GaussianMixtureModel

lumicks.pylake.GaussianMixtureModel

class GaussianMixtureModel(data, n_states, init_method, n_init, tol, max_iter)

A wrapper around scikit-learn’s GMM.

This model accepts a 1D array as training data. The state parameters are sorted according to state mean in order to facilitate comparison of models with different number of states or trained on different datasets. As the current implementation is designed to specifically handle 1D data, model parameters are also returned as 1D arrays (np.squeeze() is applied to the results) so that users do not have to be concerned with the shape of the output results.

Parameters
  • data (array_like) – Data object used for model training.

  • n_states (int) – The number of Gaussian components in the model.

  • init_method ('kmeans' or 'random') – The method used to initialize parameters.

  • n_init (int) – The number of initializations to perform.

  • tol (float) – The tolerance for training convergence.

  • max_iter (int) – The maximum number of iterations to perform.

extract_dwell_times(trace, *, exclude_ambiguous_dwells=True)

Calculate lists of dwelltimes for each state in a time-ordered statepath array.

Parameters
  • trace (lumicks.pylake.channel.Slice) – Channel data to be analyzed.

  • exclude_ambiguous_dwells (bool) – Determines whether to exclude dwelltimes which are not exactly determined.
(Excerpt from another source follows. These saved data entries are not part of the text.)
Hf 9.21 4.96 15.007
O 2.151 9.778 14.961
O 9.475 2.559 15.262
O 3.101 5.772 15.438
Hf 2.558 7.735 15.455
Hf 6.46 7.773 15.498
Hf 8.705 10.046 15.462
O 0.76 0.856 15.63
O 7.256 5.783 15.566
O 4.814 0.72 16.024
O 5.112 3.795 16.026
O 0.611 7.957 16.198
O 8.461 8.178 16.157
O 7.738 0.631 16.274
H 8.112 3.93 16.439
O 1.737 3.366 16.791
O 9.933 5.876 16.802
O 10.165 9.94 16.825
H 10.83 5.517 16.885
Hf 1.25 10.284 16.895
O 5.405 6.639 17.008
O 5.98 9.164 16.983
Hf 3.345 4.646 17.116
O 2.896 8.825 17.222
Hf 8.788 2.147 17.285
Hf 6.575 4.833 17.39
Hf 5.928 0.124 17.597
Hf 10.125 7.931 17.571
O 1.954 0.717 18.062
O 10.23 3.562 18.064
Hf 4.502 8.031 18.167
O 10.216 1.077 18.272
O 7.323 3.045 18.317
O 2.937 6.265 18.271
Hf 0.929 2.327 18.503
O 4.888 4.366 18.481
O 7.791 5.966 18.624
O 0.409 9.263 18.744
O 7.628 0.48 18.792
O 8.745 8.725 18.901
O 4.789 9.992 18.906
O 0.09 6.566 19.039
O 5.188 1.576 19.177
O 2.327 3.849 19.175
Hf 9.51 5.07 19.277
Hf 9.411 10.625 19.545
O 5.637 7.481 19.808
Hf 4.222 3.323 20.084
Hf 1.796 5.699 20.05
Hf 7.216 2.048 20.312
Hf 7.671 7.758 20.306
Hf 4.418 0.072 20.524
O 0.635 2.075 20.51
O 8.618 3.681 20.468
Hf 1.2 8.977 20.53
O 2.724 7.591 20.585
O 2.449 10.496 20.576
O 8.988 1.17 20.793
O 10.923 4.692 20.792
O 8.945 6.433 20.959
O 5.923 3.484 21.099
O 10.881 10.461 21.061
O 3.404 1.777 21.166
O 3.534 5.018 21.175
O 8.369 9.566 21.24
O 6.224 0.553 21.381
Hf 10.013 2.756 21.624
Hf 4.701 7.41 21.664
O 4.721 9.502 21.83
Hf 1.628 0.89 21.876
O 10.978 8 22.012
O 6.708 8.043 22.16
O 1.4 5.939 22.302
Hf 10.19 5.927 22.511
O 5.767 5.916 22.589
O 7.843 2.546 22.678
Hf 6.577 10.085 22.733
Hf 9.902 9.891 22.847
O 1.702 3.173 22.905
O 1.639 9.71 22.931
O 10.847 1.194 22.967
Hf 6.546 4.101 22.995
Hf 2.9 4.641 23.12
O 10.289 3.969 23.245
O 3.581 7.319 23.341
O 8.262 5.498 23.456
Hf 1.542 7.699 23.459
O 8.295 10.905 23.544
O 4.61 3.509 23.622
O 8.863 8.271 23.75
O 2.443 0.971 23.773
Hf 7.114 7.111 24.09
O 5.732 0.612 24.195
Hf 0.507 2.488 24.543
O 10.951 6.731 24.456
O 6.059 8.916 24.496
Hf 7.754 1.513 24.669
O 10.806 9.684 24.715
O 2.438 5.688 24.814
Hf 4.087 1.897 24.862
Zn 9.123 4.165 24.94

If True, the first and last dwells are not used in the analysis, since the exact start/stop times of these events are not definitively known.

Returns

  • dict – Dictionary of all dwell times (in seconds) for each state. Keys are state labels.

  • dict – Dictionary of slicing indices for all dwell ranges for each state. Keys are state labels.

classmethod from_channel(slc, n_states, init_method='kmeans', n_init=1, tol=0.001, max_iter=100)

Initialize a model from channel data.

Parameters
  • slc (Slice) – Channel data used for model training.

  • n_states (int) – The number of Gaussian components in the model.

  • init_method ('kmeans' or 'random') – The method used to initialize parameters.

  • n_init (int) – The number of initializations to perform.

  • tol (float) – The tolerance for training convergence.

  • max_iter (int) – The maximum number of iterations to perform.

hist(trace, n_bins=100, plot_kwargs=None, hist_kwargs=None)

Plot a histogram of the data overlaid with the model PDF.

Parameters
  • trace (Slice-like) – Data object to histogram.

  • n_bins (int) – Number of histogram bins.

  • plot_kwargs (Optional[dict]) – Plotting keyword arguments passed to the PDF line plot.

  • hist_kwargs (Optional[dict]) – Plotting keyword arguments passed to the histogram plot.

label(trace)

Label channel trace data as states.

pdf(x)

Probability Distribution Function (states as rows).

Parameters

x (np.array) – array of independent variable values at which to calculate the PDF.

plot(trace, trace_kwargs=None, label_kwargs=None)

Plot a time trace with each data point labeled with the state assignment.

Parameters
  • trace (Slice-like) – Data object to histogram.

  • trace_kwargs (dict) – Plotting keyword arguments passed to the data line plot.

  • label_kwargs (dict) – Plotting keyword arguments passed to the state labels plot.

property aic

Akaike Information Criterion.

property bic

Bayesian Information Criterion.

property exit_flag

Model optimization information.

property means

Model state means.

property std

Model state standard deviations.

property variances

Model state variances.

property weights

Model state weights.